Prompt:
Which terminal devices does the text about an audio interaction device name as forms that this device may take during a practical application? List all of them.

Text:
________________________________________

An embodiment of the disclosure provides an audio interaction
device. FIG. 1 is a schematic diagram of a structure of an audio
interaction device according to an embodiment of the disclosure.
FIG. 2 is a bottom view of an audio interaction device according to
an embodiment of the disclosure. Referring to FIG. 1 and FIG. 2,
the device includes a shell, multiple microphones located in
multiple accommodation portions of the shell, at least one
processor and a memory configured to store a computer program
capable of running on the processor. The processor is configured to
run the computer program to execute the following operations. Audio
signals obtained by the multiple microphones are identified, and
the audio signals are processed.
Herein, distances between the multiple microphones and a first
surface of the shell of the audio interaction device are less than
a first threshold value. The first surface may be parallel to a
plane where the multiple microphones are located, and located
between the plane where the multiple microphones are located and a
placement surface.
In the embodiment, the audio interaction device has an audio input
function. During a practical application, the audio interaction
device may be a terminal device such as an intelligent loudspeaker
box, a loudspeaker, a phone, a mobile phone and a boundary
microphone. Herein, the audio interaction device has at least one
plane, and the at least one plane includes the first surface. As an
implementation mode, when the audio interaction device is placed on
the placement surface, the first surface is attached or close to
the placement surface. The placement surface is a plane on which
the audio interaction device is placed. The placement surface may
be a plane such as the ground and a table top. The placement
surface may also be a vertical wall surface or a wall surface of a
roof. No matter how the audio interaction device is placed on the
placement surface, the first surface is a plane attached to the
placement surface or a plane close to the placement surface (that
is, the first surface in the audio interaction device is closest to
the placement surface).
As another implementation mode, when the microphone is of a
boundary microphone type, the first surface may also be a boundary
of a boundary microphone, for example, a boundary formed by a
bracket of the boundary microphone.
In the embodiment, the plane where the multiple microphones are
located is parallel to the first surface, or considering that a
certain error may exist in an arrangement process of the
microphones, the plane where the multiple microphones are located
is approximately parallel to the first surface. Moreover, the first
surface is located between the plane where the multiple microphones
are located and the placement surface. Under the condition that the
distances between the multiple microphones and the first surface
are less than the first threshold value, it can be understood that
the multiple microphones are arranged at a lower portion of the
audio interaction device.
Taking that the first surface is a surface attached or close to the
placement surface as an example, the audio interaction device is
attached or close to the placement surface through the first
surface, and since the distances between the multiple microphones
and the first surface are less than the first threshold value, the
multiple microphones are attached to the placement surface. Herein,
the placement surface may also be called a first boundary. A path
through which a sound source reaches the microphone may include the
following paths. A first path through which the audio signal
transmitted by the sound source directly reaches the microphone,
and this audio signal may be called a direct audio signal; and a
second path through which the audio signal reaches the first
boundary and reaches the microphone after being reflected by the
first boundary, this audio signal being called a reflected audio
signal. When the first boundary is close to the microphone, since a
distance between the first boundary and the microphone is short,
the reflected audio signal and direct audio signal of the first
boundary almost reach the microphone at the same time. Therefore,
the audio signal received by the microphone is enhanced. That is,
an acoustic reflection effect of the first boundary may improve a
signal to noise ratio and sensitivity of the microphone within a
wide frequency band.

________________________________________

Entries supplied:
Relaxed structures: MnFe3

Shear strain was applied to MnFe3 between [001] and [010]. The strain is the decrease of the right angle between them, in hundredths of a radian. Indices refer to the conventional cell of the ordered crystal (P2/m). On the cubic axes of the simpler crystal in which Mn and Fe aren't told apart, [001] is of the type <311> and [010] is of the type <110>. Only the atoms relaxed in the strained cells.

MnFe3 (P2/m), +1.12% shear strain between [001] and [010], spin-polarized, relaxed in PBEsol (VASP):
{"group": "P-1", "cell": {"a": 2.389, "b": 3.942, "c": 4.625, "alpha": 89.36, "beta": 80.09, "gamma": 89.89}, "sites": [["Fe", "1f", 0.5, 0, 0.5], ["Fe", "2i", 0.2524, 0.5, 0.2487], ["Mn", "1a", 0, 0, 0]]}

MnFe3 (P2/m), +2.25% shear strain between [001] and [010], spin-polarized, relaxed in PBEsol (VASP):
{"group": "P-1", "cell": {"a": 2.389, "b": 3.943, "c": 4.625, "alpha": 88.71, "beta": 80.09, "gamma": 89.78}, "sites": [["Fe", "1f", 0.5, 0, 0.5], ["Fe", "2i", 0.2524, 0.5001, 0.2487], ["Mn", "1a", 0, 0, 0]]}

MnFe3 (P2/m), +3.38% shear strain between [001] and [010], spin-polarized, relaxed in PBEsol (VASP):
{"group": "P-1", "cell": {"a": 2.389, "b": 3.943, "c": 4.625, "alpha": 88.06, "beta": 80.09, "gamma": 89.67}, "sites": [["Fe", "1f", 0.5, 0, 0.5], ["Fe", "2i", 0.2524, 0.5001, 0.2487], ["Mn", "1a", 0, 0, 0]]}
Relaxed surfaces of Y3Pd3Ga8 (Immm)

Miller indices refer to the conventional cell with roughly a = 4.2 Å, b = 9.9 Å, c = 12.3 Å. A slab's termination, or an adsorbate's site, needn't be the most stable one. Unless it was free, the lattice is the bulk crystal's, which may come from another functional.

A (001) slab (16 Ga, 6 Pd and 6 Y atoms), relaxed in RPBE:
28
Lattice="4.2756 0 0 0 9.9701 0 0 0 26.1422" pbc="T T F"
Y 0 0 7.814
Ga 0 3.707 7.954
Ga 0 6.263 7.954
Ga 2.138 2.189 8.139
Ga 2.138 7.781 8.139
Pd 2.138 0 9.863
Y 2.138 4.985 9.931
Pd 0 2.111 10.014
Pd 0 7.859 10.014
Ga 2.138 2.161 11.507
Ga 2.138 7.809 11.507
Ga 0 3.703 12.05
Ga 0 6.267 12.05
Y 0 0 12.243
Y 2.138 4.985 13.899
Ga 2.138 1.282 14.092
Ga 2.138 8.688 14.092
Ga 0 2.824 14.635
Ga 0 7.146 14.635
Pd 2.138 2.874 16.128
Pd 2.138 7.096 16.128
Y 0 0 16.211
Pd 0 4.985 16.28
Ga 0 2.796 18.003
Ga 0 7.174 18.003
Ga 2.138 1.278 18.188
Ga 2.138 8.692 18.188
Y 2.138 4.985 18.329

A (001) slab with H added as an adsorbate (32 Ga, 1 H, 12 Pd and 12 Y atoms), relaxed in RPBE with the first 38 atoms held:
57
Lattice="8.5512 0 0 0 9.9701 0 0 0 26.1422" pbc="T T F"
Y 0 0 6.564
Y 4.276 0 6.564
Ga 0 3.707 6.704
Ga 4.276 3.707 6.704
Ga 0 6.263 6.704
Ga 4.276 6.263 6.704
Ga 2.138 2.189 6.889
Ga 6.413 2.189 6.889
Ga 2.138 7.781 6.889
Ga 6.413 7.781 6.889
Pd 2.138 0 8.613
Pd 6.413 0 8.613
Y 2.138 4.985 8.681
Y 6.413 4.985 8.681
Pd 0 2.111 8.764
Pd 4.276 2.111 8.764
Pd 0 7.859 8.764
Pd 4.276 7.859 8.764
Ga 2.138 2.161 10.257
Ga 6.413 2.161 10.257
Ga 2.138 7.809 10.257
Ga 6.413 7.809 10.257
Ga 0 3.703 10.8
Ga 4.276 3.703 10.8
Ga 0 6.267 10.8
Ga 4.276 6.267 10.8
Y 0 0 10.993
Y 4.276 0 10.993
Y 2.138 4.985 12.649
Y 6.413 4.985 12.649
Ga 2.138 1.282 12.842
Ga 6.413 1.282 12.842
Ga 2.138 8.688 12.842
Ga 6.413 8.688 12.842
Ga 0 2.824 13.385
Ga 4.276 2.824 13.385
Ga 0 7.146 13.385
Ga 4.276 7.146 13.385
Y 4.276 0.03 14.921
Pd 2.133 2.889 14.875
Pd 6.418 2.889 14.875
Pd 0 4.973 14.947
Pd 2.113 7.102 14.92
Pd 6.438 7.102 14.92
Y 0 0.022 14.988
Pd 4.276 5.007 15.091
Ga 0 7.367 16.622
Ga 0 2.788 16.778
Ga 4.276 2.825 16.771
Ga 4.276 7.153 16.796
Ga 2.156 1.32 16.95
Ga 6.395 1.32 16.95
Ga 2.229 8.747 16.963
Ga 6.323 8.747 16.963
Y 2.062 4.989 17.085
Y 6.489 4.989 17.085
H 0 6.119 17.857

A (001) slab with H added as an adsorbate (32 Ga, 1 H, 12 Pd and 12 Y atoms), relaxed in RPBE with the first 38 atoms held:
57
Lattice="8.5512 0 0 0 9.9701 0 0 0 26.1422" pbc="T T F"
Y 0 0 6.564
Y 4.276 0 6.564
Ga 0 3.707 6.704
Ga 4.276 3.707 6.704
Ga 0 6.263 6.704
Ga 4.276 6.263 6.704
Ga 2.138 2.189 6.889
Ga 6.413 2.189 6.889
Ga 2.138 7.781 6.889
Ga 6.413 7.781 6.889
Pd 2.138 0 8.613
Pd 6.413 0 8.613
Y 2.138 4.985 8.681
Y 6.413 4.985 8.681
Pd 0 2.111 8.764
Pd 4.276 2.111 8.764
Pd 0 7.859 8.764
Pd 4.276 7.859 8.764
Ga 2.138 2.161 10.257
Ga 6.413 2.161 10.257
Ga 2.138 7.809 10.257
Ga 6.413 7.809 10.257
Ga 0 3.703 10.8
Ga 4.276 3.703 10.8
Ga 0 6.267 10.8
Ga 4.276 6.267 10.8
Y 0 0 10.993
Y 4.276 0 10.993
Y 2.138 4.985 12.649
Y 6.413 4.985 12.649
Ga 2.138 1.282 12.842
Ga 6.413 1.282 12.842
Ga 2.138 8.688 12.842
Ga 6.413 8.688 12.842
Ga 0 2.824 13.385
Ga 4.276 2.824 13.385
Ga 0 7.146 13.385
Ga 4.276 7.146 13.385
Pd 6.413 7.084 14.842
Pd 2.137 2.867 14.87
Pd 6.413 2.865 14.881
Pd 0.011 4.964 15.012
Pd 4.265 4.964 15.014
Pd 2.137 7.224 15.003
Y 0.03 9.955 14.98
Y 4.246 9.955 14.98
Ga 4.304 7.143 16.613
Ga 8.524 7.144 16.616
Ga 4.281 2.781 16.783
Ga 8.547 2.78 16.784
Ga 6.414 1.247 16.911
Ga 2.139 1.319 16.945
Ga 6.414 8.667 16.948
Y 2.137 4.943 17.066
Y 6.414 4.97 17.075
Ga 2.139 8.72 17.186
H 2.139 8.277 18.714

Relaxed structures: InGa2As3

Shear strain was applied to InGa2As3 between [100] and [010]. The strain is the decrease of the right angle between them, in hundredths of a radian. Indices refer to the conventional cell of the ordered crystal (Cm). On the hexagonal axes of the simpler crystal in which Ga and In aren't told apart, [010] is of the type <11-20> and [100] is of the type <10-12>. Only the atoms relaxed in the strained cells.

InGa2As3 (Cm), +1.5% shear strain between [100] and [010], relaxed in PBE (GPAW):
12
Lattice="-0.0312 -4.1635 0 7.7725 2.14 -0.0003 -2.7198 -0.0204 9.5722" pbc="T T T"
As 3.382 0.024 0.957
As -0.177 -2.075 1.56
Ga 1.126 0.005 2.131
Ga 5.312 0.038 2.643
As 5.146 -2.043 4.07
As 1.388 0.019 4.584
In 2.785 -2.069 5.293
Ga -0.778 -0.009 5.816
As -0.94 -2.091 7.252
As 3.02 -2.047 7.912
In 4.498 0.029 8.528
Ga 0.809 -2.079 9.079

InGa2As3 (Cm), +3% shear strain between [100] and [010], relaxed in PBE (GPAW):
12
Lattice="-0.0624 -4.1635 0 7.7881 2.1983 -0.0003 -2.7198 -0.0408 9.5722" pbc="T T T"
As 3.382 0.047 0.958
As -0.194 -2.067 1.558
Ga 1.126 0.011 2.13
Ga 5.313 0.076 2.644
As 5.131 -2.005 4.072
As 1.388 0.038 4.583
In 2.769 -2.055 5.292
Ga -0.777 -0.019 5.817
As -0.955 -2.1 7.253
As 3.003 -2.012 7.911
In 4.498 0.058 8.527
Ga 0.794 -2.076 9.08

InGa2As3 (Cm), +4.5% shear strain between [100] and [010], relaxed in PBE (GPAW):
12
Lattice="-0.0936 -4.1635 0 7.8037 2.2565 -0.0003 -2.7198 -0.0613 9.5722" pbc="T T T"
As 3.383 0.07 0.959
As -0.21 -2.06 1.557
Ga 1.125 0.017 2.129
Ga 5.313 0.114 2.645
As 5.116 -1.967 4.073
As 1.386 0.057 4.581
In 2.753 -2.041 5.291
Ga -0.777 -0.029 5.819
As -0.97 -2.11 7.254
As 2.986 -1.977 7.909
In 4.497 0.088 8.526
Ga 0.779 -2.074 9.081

________________________________________

Your solution:
- an intelligent loudspeaker box
- a loudspeaker
- a phone
- a mobile phone
- a boundary microphone